• **Using the information**:
1. According to the text on Deborah Eisenberg, as what does she primarily define herself?
2. List every writer whom the text on Deborah Eisenberg names as coming to mind when we think about American Jewish literature.
3. Decide whether each statement agrees with the text on Deborah Eisenberg, answering yes or no and quoting the deciding words: (a) Eisenberg frequently writes about Jewish themes. (b) Two of the pieces in The Collected Stories deal overtly with Jewishness. (c) The contrapuntal lineage goes back to Grace Paley.

"It seems strange to discuss Eisenberg as a Jewish writer since, grandparents aside, she almost never writes about Jewish themes. Of the pieces in The Collected Stories, only two, 'All Around Atlantis' and 'Twilight of the Superheroes,' deal with Jewishness in any overt sense; the rest focus on what their author calls an American sensibility, having to do with what it means to be from the United States. 'It’s a complicated issue,' she says, 'but I define myself as an American, primarily.' And yet, in a way, this is representative of a kind of Jewish cosmopolitanism. When we think about American Jewish literature, the writers who come to mind—Saul Bellow, Philip Roth, Bernard Malamud, Tillie Olsen—wear their heritage on their sleeves. There is, however, a contrapuntal lineage, going back to Nathanael West and encompassing E. L. Doctorow, Grace Paley, even (inasmuch as we can frame him as a writer) Bob Dylan, for whom the experience of being Jewish is less text than subtext, part of an elastic point of view."Read the full piece here.
April 25, 2010
David L. Ulin on "the atheistic Jewishness of Deborah Eisenberg's short stories"

• **Provided material**:
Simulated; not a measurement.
{"title": "Selective deposition: a molecule's loss from a full layer of BuSH [butanethiol] on bare Cu(111), by H₂O [water]", "notation": "A star marks what is bound to the surface. Where an atom or a bond is called the face's, it may be the layer's.", "scope": "Only a few sorts of loss were searched, and “the by-product” is whatever leaves the layer. The co-reactant has to react within the layer. Any that splits elsewhere on the metal and diffuses in is left out. No other isomer of what leaves was searched.", "series": [{"series": "Selective deposition: a molecule's loss from a layer of BuSH [butanethiol] on each surface, by H₂O [water]", "what_changes": "the surface"}, {"series": "Selective deposition: a molecule's loss from a layer of each inhibitor on bare Cu(111), by H₂O [water]", "what_changes": "the inhibitor"}, {"series": "Selective deposition: a molecule's loss from a layer of BuSH [butanethiol] on bare Cu(111), by each co-reactant", "what_changes": "the co-reactant"}], "method": {"slab": "The slab was cut from the bulk crystal, with 4 atomic layers. The lowest 2 are held at the bulk's places. Its pattern was then repeated in a wider cell. It carries a layer of C₄H₉S from BuSH, held by S–Cu bonds (BuSH → C₄H₉S* + ½ H₂), with 9 in the cell, or 6.1 per nm². Learned potentials proposed that packing, and it's full by our own criterion. For each sort of loss up to three molecules were tried, from the half that the potential finds better held (or the nearest pairs, for a disulfide), and the easiest is given. A weaker one may go sooner, and the last ones later. For this record DFT relaxed all but the 54 held atoms of the slab's 234 (Cu₁₀₈C₃₆H₈₁S₉), in a periodic cell of 13.08 by 13.08 Å at 120° (1.48 nm²) that is 30 Å high.", "dft": "Plane-wave PAW DFT, with a cutoff of 540 eV (around which the plane waves fade out), a 2×2 mesh of k-points shifted from Γ by 0.5 and 0.5 of a step, Gaussian smearing of 0.2 eV and a dipole correction. Each gas is one molecule in a box, at the same cutoff. Structures were converged on r²SCAN+rVV10's own forces, to 0.03 eV/Å unless a doubt says otherwise, by our optimiser, in which a learned potential only chooses the next point. Each energy is then a single point with a search for lower electronic states, magnetic ones included. The values in optB88-vdW, rev-vdW-DF2 and RPBE are such single points on r²SCAN+rVV10's structures, and not those methods' own minima or saddles. RPBE has no dispersion term, so can put a state that dispersion binds, as it does a large adsorbed molecule, far too high.", "search_for_poses": "The bound state is the lowest unreacted one that the searches for reactions met, so only places near the reacting sites were tried.", "search_for_reactions": "The sorts of reaction were chosen by rule, from the molecule's groups and the face's sites. Each was searched with the potential PET-MAD (PET-MAD-S 1.6, learned from r²SCAN without spin), with D3(BJ) added, from many docked starts at a few sites of each kind, by climbing from half-made bonds and by driving them. DFT followed the likeliest paths of 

the lowest arrangement, and the barriers have no image lowering or band bending", "the k-mesh is shifted to leave out the zone's centre, so states at a band's very edge aren't sampled; a negative barrier means that the Fermi level lies in the band, and its size is rough", "VASP supplied the band edges' small steps from the k-mesh to the true extrema, and the spin–orbit shift", "the search could add or remove outer atoms, so the element that meets the contact needn't be the one that usually ends this face"], "caution": "Some of these results are doubtful; see the notes after them.", "electron_barrier_eV": 2.18, "hole_barrier_eV": 0.73, "hse06_band_gap_eV": 2.91, "interface_energy_J_per_m2": 1.82, "interface_energy_with_no_reservoir_J_per_m2": 2.21, "values_are": "means over the cells", "cells_without_a_result": 0, "barrier_standard_error_eV": 0.26, "barrier_standard_error_is": "from these cells' scatter", "chemical_potentials_against_the_elements_eV": {"Si": -0.36, "C": -0.36, "Ca": -0.76, "Ge": -0.76}, "cells": [{"contact_face": "(010)", "contact_strains_percent": [1.2, -0.2], "area_angstrom2": 73.8, "formula": "C72Ca23Ge18Si78", "electron_barrier_eV": 2.45, "hole_barrier_eV": 0.46, "interface_energy_J_per_m2": 1.77, "rough_electron_barrier_at_the_opposite_face_eV": 0.52, "k_mesh": [4, 4, 1], "largest_force_eV_per_angstrom": 0.115, "relaxation_settled": true, "thickest_mixed_layer_angstrom": 0.5, "contact_atoms": 41, "contact_atoms_over_3.6_angstrom_from_the_semiconductors": 26, "structure_from_the_learned_potential": {"lattice_angstrom": [[9.23, 0.0, 0.0], [4.615, 7.993, 0.0], [-1.803, -3.716, 36.5]], "species": ["Ca", "Ca", "Ca", "Ca", "Ca", "Ca", "Ca", "Ca", "Si", "Ge", "Ge", "Si", "Si", "Si", "Si", "Si", "Si", "Si", "Si", "Si", "Si", "C", "C", "C", "C", "C", "C", "C", "C", "C", "Si", "Si", "Si", "Si", "Si", "Si", "Si", 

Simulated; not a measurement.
{"formula": "KPb2Cl5", "space_group": "P2_1/c", "property": "the optical frequencies, with the atoms that move in each", "method": {"name": "lattice dynamics at Γ, starting from the crystal as relaxed in r²SCAN0", "program": "our DFT code", "run_in": "r²SCAN0", "as_run": ["Our DFT code calculated the vibrations at Γ by perturbation theory in r²SCAN0, for the relaxed crystal. The force constants come from a coarser k-mesh than usual, and are corrected by the change that r²SCAN shows between the two."], "in_general": "The harmonic frequencies at the zone centre of the primitive cell are calculated in the ground state's own method and magnetic order, for a metal or an insulator. They leave out the longitudinal shift, anharmonicity and the rest of the zone, so they can't show that a crystal is stable. Against 15 or more crystals' measurements, r²SCAN's and HSE06's highest frequency was typically 2 or 3% off, more if soft. Our DFT code gives the force constants, or VASP the forces on displaced atoms, from which our own scripts take them. The scripts impose the crystal's symmetry and the acoustic sum rule, and find the modes."}, "notes": ["Our DFT code calculated the vibrations at Γ by perturbation theory in r²SCAN0, for the relaxed crystal. The force constants come from a coarser k-mesh than usual, and are corrected by the change that r²SCAN shows between the two."], "values": {"lowest_optical_vibration_at_Γ_in_cm⁻¹": 28, "highest_vibration_at_Γ_without_the_longitudinal_shift_in_cm⁻¹": 220}, "structure": {"cell": {"a": 8.843, "b": 7.994, "c": 12.541, "beta": 90.06}, "sites": [["K", "4e", 0.0093, 0.0471, 0.3292], ["Pb", "4e", 0.244, 0.5652, 0.4947], ["Pb", "4e", 0.5096, -0.0021, 0.3257], ["Cl", "4e", 0.0406, 0.176, 0.0832], ["Cl", "4e", 0.2646, 0.6892, 0.72], ["Cl", "4e", 0.2672, 0.1519, 0.8118], ["Cl", "4e", 0.2777, 0.5407, 0.9984], ["Cl", "4e", 0.4579, 0.1646, 0.0997]], "relaxed_in": "r²SCAN0", "starting_structure": "a measured one from the Crystallography Open Database"}, "notes_on_the_results": {"notes": ["Optical vibrations at Γ in cm⁻¹, each with the element that has the largest share of its kinetic energy: 28 (94% Pb), 32 (82% Pb), 33 (94% Pb), 34 (92% Pb), 34 (94% Pb), 37 (87% Pb), 38 (86% Pb), 40 (77% Pb), 43 (82% Pb), 43 (50% Pb), 44 (55% Pb), 44 (75% Pb), 48 (73% Pb), 48 (45% Pb), 52 (65% Pb), 53 (66% Pb), 55 (59% Pb), 58 (73% Pb), 62 (73% Pb), 63 (62% Cl), 65 (54% Pb), 67 (50% Cl), 69 (53% Cl), 73 (58% Cl), 73 (52% Cl), 74 (40% K), 75 (83% Cl), 76 (47% Cl), 77 (47% Cl), 79 (67% Cl), 86 (53% Cl), 87 (53% Pb), 88 (×2, 47% Cl), 90 (49% Pb), 90 (48% K), 93 (82% Cl), 94 (53% Cl), 99 (78% Cl), 99 (60% Cl), 100 (86% Cl), 103 (63% K), 103 (60% Cl), 103 (73% Cl), 105 (66% K), 106 (48% K), 106 (54% K), 108 (59% Cl), 109 (83% Cl), 110 (88% Cl), 114 (85% Cl), 114 (51% K), 119 (94% Cl), 121 (79% Cl), 122 (87% Cl), 123 (64% K), 124 (80% Cl), 124 (90% Cl), 125 (97% Cl), 128 (91% Cl), 130 (73% Cl), 130 (94% Cl), 134 (94% Cl), 136 (98% Cl), 138 (94% Cl), 140 (93% Cl), 142 (96% Cl), 145 (88% Cl), 147 (97% Cl), 149 (92% Cl), 153 (90% Cl), 153 (98% Cl), 154 (97% Cl), 156 (96% Cl), 157 (92% Cl), 159 (96% Cl), 161 (98% Cl), 161 (98% Cl), 166 (98% Cl), 167 (96% Cl), 172 (96% Cl), 175 (96% Cl), 175 (92% Cl), 177 (92% Cl), 190 (95% Cl), 198 (95% Cl), 200 (97% Cl), 201 (92% Cl), 211 (96% Cl), 213 (94% Cl), 213 (97% Cl), 219 (99% Cl), 220 (95% Cl). In a polar crystal these are the transverse frequencies.", "Each element's frequency in cm⁻¹, if one of its atoms moved in every primitive cell, all in step, with the other atoms held, as a root mean square over sites and directions: K 97, Pb 68 and Cl 140. The root mean square of all the frequencies at Γ, with the three acoustic ones as zero, is 120 cm⁻¹."]}, "run_times": {"this_calculation": ["Our DFT code, r²SCAN0 DFPT Γ-point phonons with their ground state (32 atoms, 8 k-points): 1.8 h on 32 vCPUs (AMD EPYC).", "Our DFT code, r²SCAN DFPT Γ-point phonons with their ground state, 2 runs (32 atoms): 13 min (8 k-points) and 26 min (12 k-points) on 16 vCPUs.", "Together these used 70 vCPU-hours."]}}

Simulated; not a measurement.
{"material": "amorphous As₄₄Ge₂₅Se₃₁", "family": "selector and phase-change alloys", "design": {"base": "As", "second": "Se", "second_percent": 31, "third": "Ge", "third_percent": 25, "fourth": null, "fourth_percent": 0}, "nominal_atomic_percent": {"As": 44.0, "Ge": 25.0, "Se": 31.0}, "method": "One cell of this glass, which learned potentials quenched from the melt and DFT then relaxed. One cell's values scatter about the glass's. The melts were cooled under a load, which was chosen to bring six trial glasses near their measured densities. So fast a quench leaves more disorder than a real glass has, and the composition may really crystallise or unmix. VASP then calculated the cells in r²SCAN+rVV10 at one k-point, without spin. A cell counts as relaxed if no force is over 0.15 eV/Å. A learned potential proposes how the ions follow a strain or a field, and directions in which it slides are pinned. That can leave one cell's modulus a fifth too high. The moduli are Voigt's averages, an upper bound. Neighbours are counted within 0.4 Å of the sum of their covalent radii but not across four-membered rings, and their means are over the atoms. The mean bond length averages each kind of bond's median. The formation energy is from the elements' crystals and molecules, whose runs had their own cutoff and k-meshes, with no correction. The electrons' responses are plain r²SCAN's. The spectrum is of independent electrons on a finer mesh, with the empty bands raised by HSE06's shift. Tauc's line is fitted where α is 100,000 to 400,000 per cm. The index is at 1550 nm, from that spectrum alone. The index leaves out the defects' absorption, below the Tauc gap or under 0.25 eV in r²SCAN. A nearly gapless cell's index can be a fifth from the others'.", "check_against_measurements": {"summary": "Against measurements on chalcogenide films and glasses, this method's mean error, and its root-mean-square error in a change, were: density 3% low and 4% (32 cases, and 1 with no value); Young's modulus 14% low and 20% (32 cases); index 7% high and 11% (18 cases); dielectric constant κ 4% high and 24% (8 cases, and 2 with no value); Tauc gap 22% low and 29% (27 cases). Over amorphous materials of all sorts, they were 1% high and 2% for 50 bond lengths, and 1% high and 13% for 53 coordination numbers. Between like materials the Tauc gap did no better than predicting no change. There were too few cases to judge dielectric constant κ. No formation energy or thermal conductivity was compared.", "properties": {"density": {"bar": "met", "least_change_taken_as_resolved": "10%"}, "Young's modulus": {"bar": "missed, with an error in a change of 20%, against a bar of 13% and 44% for predicting no change", "least_change_taken_as_resolved": "22%"}, "refractive index": {"bar": "missed, with an error in a change of 11%, against a bar of 3.5% and 22% for predicting no change", "least_change_taken_as_resolved": "13%"}, "mean bond length": {"bar": "missed, with an error in a change of 2.7% among films, against a bar of 2% and 22% for predicting no change", "least_change_taken_as_resolved": "4%"}, "mean coordination number": {"bar": "missed, with an error in a change of 13% (15% among films), against a bar of 10% and 69% for predicting no change", "least_change_taken_as_resolved": "17%"}}, "failed": {"Tauc gap, between like materials": "an error in a change of 29%, against a bar of 9% and 24% for predicting no change"}}, "atoms_in_the_cell": {"As": 44, "Ge": 25, "Se": 31}, "density_g_per_cm3": 4.717, "youngs_modulus_gpa": 29.511, "mean_coordination": 2.96, "mean_bond_length_angstrom": 2.459, "formation_energy_ev_per_atom": -0.026, "refractive_index": 3.606, "tauc_gap_ev": 0.887, "bulk_modulus_gpa": 20.621, "shear_modulus_gpa": 11.697, "hse06_gap_between_levels_at_gamma_ev": 0.561, "failures": ["It gave no response to a field. Its ε∞ was very uneven or far too large, as a level in the gap can make it, and is left out."], "structure_from_the_learned_potential": {"cubic_cell_side_angstrom": 13.835, "positions_angstrom": {"As": [[5.602, 5.045, 8.325], [0.272, 6.72, 11.481], [5.811, 1.24, 0.443], [8.576, 2.319, 5.991], [2.36, 9.41, 12.552], [3.403, 2.066, 8.938], [12.098, 7.529, 6.482], [1.324, 2.737, 10.153], [11.292, 12.607, 9.067], [2.67, 13.666, 8.043], [8.161, 6.553, 10.021], [6.641, 2.081, 8.848], [5.489, 3.716, 13.814], [6.759, 0.741, 6.737], [8.783, 3.156, 1.185], [9.368, 13.055, 7.529], [0.579, 7.956, 13.613], [8.174, 5.24, 7.883], [2.452, 2.639, 12.359], [2.333, 7.167, 7.104], [12.158, 7.877, 10.21], [8.946, 2.875, 8.407], [5.027, 0.744, 11.931], [10.974, 8.88, 8.171], [11.893, 8.888, 4.423], [10.374, 0.648, 5.814], [10.603, 8.583, 12.064], [7.645, 5.003, 13.744], [3.745, 7.27, 1.721], [2.241, 7.855, 10.583], [5.745, 7.081, 9.643], [9.52, 12.898, 4.066], [9.176, 11.204, 5.871], [4.715, 3.172, 11.491], [8.171, 4.396, 11.363], [8.104, 1.424, 13.363], [3.648, 6.073, 11.659], [9.021, 13.041, 0.37], [11.558, 11.182, 5.292], [5.911, 6.606, 2.652], [7.172, 0.408, 10.64], [12.182, 3.284, 12.378], [4.824, 12.4, 7.516], [1.888, 4.927, 13.084]], "Ge": [[0.371, 0.467, 10.385], [3.5, 4.946, 1.074], [6.537, 11.516, 2.748], [4.214, 7.893, 13.258], [11.257, 3.221, 0.816], [3.976, 5.38, 6.539], [0.089, 4.736, 5.601], [12.204, 10.89, 7.607], [0.554, 9.258, 4.232], [10.546, 4.956, 11.719], [4.884, 1.818, 5.452], [11.222, 13.781, 13.394], [1.283, 11.34, 5.258], [6.468, 10.671, 12.871], [12.595, 9.585, 13.158], [3.663, 12.189, 5.242], [10.201, 5.929, 6.261], [3.078, 3.072, 6.712], [6.222, 8.969, 8.095], [13.364, 13.031, 12.389], [10.427, 3.763, 3.871], [0.213, 11.785, 1.869], [4.7, 5.057, 4.176], [6.502, 8.563, 4.072], [6.193, 12.191, 9.662]], "Se": [[4.115, 10.059, 7.758], [6.207, 3.25, 4.061], [0.2, 13.038, 3.899], [7.353, 7.984, 6.212], [4.814, 11.026, 11.235], [5.389, 11.955, 0.714], [0.776, 5.567, 7.939], [11.815, 1.03, 1.586], [0.986, 2.411, 5.867], [4.76, 10.343, 3.924], [6.602, 8.351, 13.2], [1.993, 7.435, 4.703], [9.268, 5.964, 4.089], [8.159, 9.785, 2.771], [13.349, 10.9, 11.316], [12.805, 0.514, 8.431], [10.828, 6.627, 13.402], [2.179, 12.753, 10.161], [11.563, 3.901, 6.236], [12.293, 4.606, 2.384], [11.882, 10.957, 1.187], [8.625, 11.555, 12.355], [3.805, 0.291, 3.886], [1.268, 13.093, 0.189], [2.77, 4.016, 3.089], [7.796, 10.491, 9.088], [0.743, 10.83, 7.545], [1.495, 9.817, 2.091], [10.769, 1.531, 11.601], [11.348, 5.704, 9.587], [7.219, 13.593, 3.65]]}}, "structure_relaxed_by_dft": {"cubic_cell_side_angstrom": 13.858, "positions_angstrom": {"As": [[5.454, 5.041, 8.545], [0.236, 6.741, 11.54], [5.841, 1.253, 0.464], [8.624, 2.338, 6.014], [2.332, 9.44, 12.62], [3.504, 2.063, 8.987], [11.949, 7.579, 6.336], [1.4, 2.731, 10.127], [11.377, 12.547, 9.023], [2.922, 13.647, 8.045], [8.142, 6.514, 10.103], [6.632, 2.038, 8.879], [5.53, 3.73, 0.019], [6.781, 0.738, 6.748], [8.817, 3.114, 1.263], [9.43, 13.046, 7.551], [0.556, 7.995, 13.694], [7.958, 5.232, 7.945], [2.505, 2.622, 12.359], [2.334, 7.276, 7.072], [12.271, 7.867, 10.16], [8.903, 2.944, 8.434], [5.086, 0.684, 11.97], [10.902, 8.889, 8.0], [11.883, 8.924, 4.28], [10.402, 0.637, 5.798], [10.681, 8.581, 11.983], [7.722, 5.003, 13.85], [3.745, 7.236, 1.739], [2.165, 7.915, 10.608], [5.743, 7.137, 9.782], [9.477, 12.946, 4.039], [9.187, 11.213, 5.853], [4.8, 3.135, 11.515], [8.187, 4.367, 11.462], [8.142, 1.43, 13.397], [3.583, 6.111, 11.667], [9.043, 13.074, 0.398], [11.558, 11.217, 5.144], [5.927, 6.634, 2.674], [7.257, 0.397, 10.681], [12.202, 3.293, 12.436], [5.112, 12.374, 7.603], [1.872, 4.889, 13.119]], "Ge": [[0.421, 0.447, 10.292], [3.485, 4.896, 1.09], [6.498, 11.574, 2.776], [4.172, 7.888, 13.305], [11.278, 3.196, 0.846], [3.954, 5.409, 6.611], [0.018, 4.824, 5.708], [12.22, 10.865, 7.462], [0.515, 9.312, 4.168], [10.577, 4.983, 11.766], [4.878, 1.796, 5.464], [11.261, 13.78, 13.382], [1.283, 11.375, 5.159], [6.482, 10.684, 12.929], [12.629, 9.619, 13.117], [3.641, 12.226, 5.388], [10.08, 5.896, 6.241], [3.115, 3.078, 6.752], [6.303, 8.954, 8.161], [13.412, 13.088, 12.321], [10.5, 3.667, 3.903], [0.215, 11.864, 1.806], [4.71, 5.101, 4.244], [6.442, 8.622, 4.077], [6.306, 12.162, 9.751]], "Se": [[4.227, 10.045, 7.777], [6.224, 3.294, 4.137], [0.156, 13.112, 3.815], [7.231, 7.868, 6.193], [4.845, 11.058, 11.293], [5.412, 12.032, 0.713], [0.641, 5.863, 7.989], [11.849, 0.992, 1.568], [0.951, 2.509, 6.038], [4.709, 10.343, 3.853], [6.551, 8.358, 13.277], [1.993, 7.488, 4.655], [9.229, 5.816, 4.01], [8.144, 9.867, 2.822], [13.44, 10.924, 11.294], [12.858, 0.478, 8.363], [10.893, 6.666, 13.432], [2.232, 12.737, 10.116], [11.592, 3.883, 6.281], [12.347, 4.596, 2.377], [11.904, 11.033, 1.094], [8.659, 11.532, 12.424], [3.688, 0.297, 3.949], [1.255, 13.212, 0.144], [2.771, 4.042, 3.157], [7.913, 10.432, 9.199], [0.739, 10.735, 7.443], [1.51, 9.892, 2.024], [10.805, 1.538, 11.599], [11.369, 5.699, 9.632], [7.167, 13.654, 3.672]]}}, "run_times": ["melt and quench on a learned NEP in LAMMPS, and an anneal on PET-MAD-S 1.6, 6 runs (100 atoms): 844 to 955 s each on 4 vCPUs (AMD EPYC, Intel Xeon).", "r²SCAN+rVV10 relaxation in VASP, 6 runs (100 atoms): 279 to 1,085 s each on 16 vCPUs (AMD EPYC, Intel Xeon).", "r²SCAN response to a field in VASP, 3 runs (100 atoms): 2,195 to 3,409 s each on 16 vCPUs (AMD EPYC).", "r²SCAN+rVV10 force constants in VASP, 3 runs (100 atoms): 525 to 722 s each on 16 vCPUs (AMD EPYC).", "r²SCAN+rVV10 elastic constants in VASP, 6 runs (100 atoms): 613 to 1,067 s each on 16 vCPUs (AMD EPYC).", "HSE06 levels in VASP, 4 runs (100 atoms): 157 to 270 s each on 16 vCPUs (AMD EPYC, Intel Xeon).", "r²SCAN optical spectrum in VASP, 4 runs (100 atoms): 385 to 721 s each on 16 vCPUs (AMD EPYC, Intel Xeon).", "r²SCAN response to a field in VASP, with no result: 91 s on 16 vCPUs (AMD EPYC)."]}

• **Solved problems**:
1. As an American.

2. Saul Bellow, Philip Roth, Bernard Malamud, Tillie Olsen

3.
(a) No: "she almost never writes about Jewish themes"
(b) Yes: "only two, 'All Around Atlantis' and 'Twilight of the Superheroes,' deal with Jewishness in any overt sense"
(c) No: "going back to Nathanael West"